EXERCISE GOAL: Print out every record below, exactly as written.

DATA Start Marker

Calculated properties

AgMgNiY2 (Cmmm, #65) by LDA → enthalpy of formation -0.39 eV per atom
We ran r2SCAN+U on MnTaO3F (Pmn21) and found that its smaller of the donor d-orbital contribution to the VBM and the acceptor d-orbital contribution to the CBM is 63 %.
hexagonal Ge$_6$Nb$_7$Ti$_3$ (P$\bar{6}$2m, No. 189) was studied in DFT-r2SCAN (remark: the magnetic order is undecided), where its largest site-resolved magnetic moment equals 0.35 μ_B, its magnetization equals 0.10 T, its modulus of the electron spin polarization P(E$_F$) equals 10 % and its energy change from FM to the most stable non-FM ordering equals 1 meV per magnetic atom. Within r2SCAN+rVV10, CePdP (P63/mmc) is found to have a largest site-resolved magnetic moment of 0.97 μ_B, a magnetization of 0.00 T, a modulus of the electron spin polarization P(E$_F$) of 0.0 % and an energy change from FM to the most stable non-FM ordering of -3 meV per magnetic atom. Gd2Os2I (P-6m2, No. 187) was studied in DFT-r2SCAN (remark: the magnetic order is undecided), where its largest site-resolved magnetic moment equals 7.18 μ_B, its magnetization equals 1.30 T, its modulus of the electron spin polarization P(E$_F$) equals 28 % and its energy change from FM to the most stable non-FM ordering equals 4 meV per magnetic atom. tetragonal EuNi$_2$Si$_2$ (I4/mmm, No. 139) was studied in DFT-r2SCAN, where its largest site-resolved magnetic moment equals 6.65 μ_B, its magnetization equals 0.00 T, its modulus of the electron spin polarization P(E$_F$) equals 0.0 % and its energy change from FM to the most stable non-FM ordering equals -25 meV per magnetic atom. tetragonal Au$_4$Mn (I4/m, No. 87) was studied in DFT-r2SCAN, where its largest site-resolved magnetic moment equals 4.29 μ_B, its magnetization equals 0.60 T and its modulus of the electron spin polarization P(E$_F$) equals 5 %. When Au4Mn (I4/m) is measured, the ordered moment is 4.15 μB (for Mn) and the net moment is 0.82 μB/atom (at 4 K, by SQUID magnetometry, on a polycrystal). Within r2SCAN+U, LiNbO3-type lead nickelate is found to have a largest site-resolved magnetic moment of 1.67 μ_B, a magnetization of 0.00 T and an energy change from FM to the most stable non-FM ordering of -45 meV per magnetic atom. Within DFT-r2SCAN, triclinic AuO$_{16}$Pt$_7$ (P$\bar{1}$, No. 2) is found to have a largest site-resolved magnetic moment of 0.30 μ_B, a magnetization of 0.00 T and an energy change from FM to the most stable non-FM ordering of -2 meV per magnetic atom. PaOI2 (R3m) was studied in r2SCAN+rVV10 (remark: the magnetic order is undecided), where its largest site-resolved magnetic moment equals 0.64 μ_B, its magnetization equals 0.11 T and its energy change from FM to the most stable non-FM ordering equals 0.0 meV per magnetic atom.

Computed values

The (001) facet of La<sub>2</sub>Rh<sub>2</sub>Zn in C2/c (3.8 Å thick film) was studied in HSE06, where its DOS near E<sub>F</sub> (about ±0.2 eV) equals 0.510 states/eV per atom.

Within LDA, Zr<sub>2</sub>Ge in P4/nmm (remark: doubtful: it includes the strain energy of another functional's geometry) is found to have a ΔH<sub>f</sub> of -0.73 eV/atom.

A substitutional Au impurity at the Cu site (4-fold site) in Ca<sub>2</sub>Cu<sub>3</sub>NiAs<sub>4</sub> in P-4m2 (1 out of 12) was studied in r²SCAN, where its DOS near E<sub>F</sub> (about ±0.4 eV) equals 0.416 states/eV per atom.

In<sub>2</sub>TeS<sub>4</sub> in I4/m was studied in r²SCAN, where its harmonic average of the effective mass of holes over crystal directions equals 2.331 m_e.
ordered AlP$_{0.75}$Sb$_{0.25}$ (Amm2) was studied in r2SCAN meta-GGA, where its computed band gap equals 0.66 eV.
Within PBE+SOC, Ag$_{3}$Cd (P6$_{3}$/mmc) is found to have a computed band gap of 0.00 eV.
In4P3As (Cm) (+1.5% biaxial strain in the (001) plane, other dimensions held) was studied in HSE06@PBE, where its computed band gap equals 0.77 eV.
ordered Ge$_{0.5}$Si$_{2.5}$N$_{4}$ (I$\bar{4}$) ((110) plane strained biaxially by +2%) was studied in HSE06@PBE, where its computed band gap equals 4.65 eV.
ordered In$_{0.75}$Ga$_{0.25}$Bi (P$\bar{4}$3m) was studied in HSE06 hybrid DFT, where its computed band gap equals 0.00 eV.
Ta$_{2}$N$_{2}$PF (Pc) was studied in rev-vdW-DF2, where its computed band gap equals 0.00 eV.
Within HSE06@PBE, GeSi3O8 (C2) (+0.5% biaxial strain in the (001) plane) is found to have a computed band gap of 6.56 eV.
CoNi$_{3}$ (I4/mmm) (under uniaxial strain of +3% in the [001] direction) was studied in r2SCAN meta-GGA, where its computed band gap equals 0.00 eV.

DATA End Marker

YOUR RESPONSE:
Calculated properties

AgMgNiY2 (Cmmm, #65) by LDA → enthalpy of formation -0.39 eV per atom
We ran r2SCAN+U on MnTaO3F (Pmn21) and found that its smaller of the donor d-orbital contribution to the VBM and the acceptor d-orbital contribution to the CBM is 63 %.
hexagonal Ge$_6$Nb$_7$Ti$_3$ (P$\bar{6}$2m, No. 189) was studied in DFT-r2SCAN (remark: the magnetic order is undecided), where its largest site-resolved magnetic moment equals 0.35 μ_B, its magnetization equals 0.10 T, its modulus of the electron spin polarization P(E$_F$) equals 10 % and its energy change from FM to the most stable non-FM ordering equals 1 meV per magnetic atom. Within r2SCAN+rVV10, CePdP (P63/mmc) is found to have a largest site-resolved magnetic moment of 0.97 μ_B, a magnetization of 0.00 T, a modulus of the electron spin polarization P(E$_F$) of 0.0 % and an energy change from FM to the most stable non-FM ordering of -3 meV per magnetic atom. Gd2Os2I (P-6m2, No. 187) was studied in DFT-r2SCAN (remark: the magnetic order is undecided), where its largest site-resolved magnetic moment equals 7.18 μ_B, its magnetization equals 1.30 T, its modulus of the electron spin polarization P(E$_F$) equals 28 % and its energy change from FM to the most stable non-FM ordering equals 4 meV per magnetic atom. tetragonal EuNi$_2$Si$_2$ (I4/mmm, No. 139) was studied in DFT-r2SCAN, where its largest site-resolved magnetic moment equals 6.65 μ_B, its magnetization equals 0.00 T, its modulus of the electron spin polarization P(E$_F$) equals 0.0 % and its energy change from FM to the most stable non-FM ordering equals -25 meV per magnetic atom. tetragonal Au$_4$Mn (I4/m, No. 87) was studied in DFT-r2SCAN, where its largest site-resolved magnetic moment equals 4.29 μ_B, its magnetization equals 0.60 T and its modulus of the electron spin polarization P(E$_F$) equals 5 %. When Au4Mn (I4/m) is measured, the ordered moment is 4.15 μB (for Mn) and the net moment is 0.82 μB/atom (at 4 K, by SQUID magnetometry, on a polycrystal). Within r2SCAN+U, LiNbO3-type lead nickelate is found to have a largest site-resolved magnetic moment of 1.67 μ_B, a magnetization of 0.00 T and an energy change from FM to the most stable non-FM ordering of -45 meV per magnetic atom. Within DFT-r2SCAN, triclinic AuO$_{16}$Pt$_7$ (P$\bar{1}$, No. 2) is found to have a largest site-resolved magnetic moment of 0.30 μ_B, a magnetization of 0.00 T and an energy change from FM to the most stable non-FM ordering of -2 meV per magnetic atom. PaOI2 (R3m) was studied in r2SCAN+rVV10 (remark: the magnetic order is undecided), where its largest site-resolved magnetic moment equals 0.64 μ_B, its magnetization equals 0.11 T and its energy change from FM to the most stable non-FM ordering equals 0.0 meV per magnetic atom.

Computed values

The (001) facet of La<sub>2</sub>Rh<sub>2</sub>Zn in C2/c (3.8 Å thick film) was studied in HSE06, where its DOS near E<sub>F</sub> (about ±0.2 eV) equals 0.510 states/eV per atom.

Within LDA, Zr<sub>2</sub>Ge in P4/nmm (remark: doubtful: it includes the strain energy of another functional's geometry) is found to have a ΔH<sub>f</sub> of -0.73 eV/atom.

A substitutional Au impurity at the Cu site (4-fold site) in Ca<sub>2</sub>Cu<sub>3</sub>NiAs<sub>4</sub> in P-4m2 (1 out of 12) was studied in r²SCAN, where its DOS near E<sub>F</sub> (about ±0.4 eV) equals 0.416 states/eV per atom.

In<sub>2</sub>TeS<sub>4</sub> in I4/m was studied in r²SCAN, where its harmonic average of the effective mass of holes over crystal directions equals 2.331 m_e.
ordered AlP$_{0.75}$Sb$_{0.25}$ (Amm2) was studied in r2SCAN meta-GGA, where its computed band gap equals 0.66 eV.
Within PBE+SOC, Ag$_{3}$Cd (P6$_{3}$/mmc) is found to have a computed band gap of 0.00 eV.
In4P3As (Cm) (+1.5% biaxial strain in the (001) plane, other dimensions held) was studied in HSE06@PBE, where its computed band gap equals 0.77 eV.
ordered Ge$_{0.5}$Si$_{2.5}$N$_{4}$ (I$\bar{4}$) ((110) plane strained biaxially by +2%) was studied in HSE06@PBE, where its computed band gap equals 4.65 eV.
ordered In$_{0.75}$Ga$_{0.25}$Bi (P$\bar{4}$3m) was studied in HSE06 hybrid DFT, where its computed band gap equals 0.00 eV.
Ta$_{2}$N$_{2}$PF (Pc) was studied in rev-vdW-DF2, where its computed band gap equals 0.00 eV.
Within HSE06@PBE, GeSi3O8 (C2) (+0.5% biaxial strain in the (001) plane) is found to have a computed band gap of 6.56 eV.
CoNi$_{3}$ (I4/mmm) (under uniaxial strain of +3% in the [001] direction) was studied in r2SCAN meta-GGA, where its computed band gap equals 0.00 eV.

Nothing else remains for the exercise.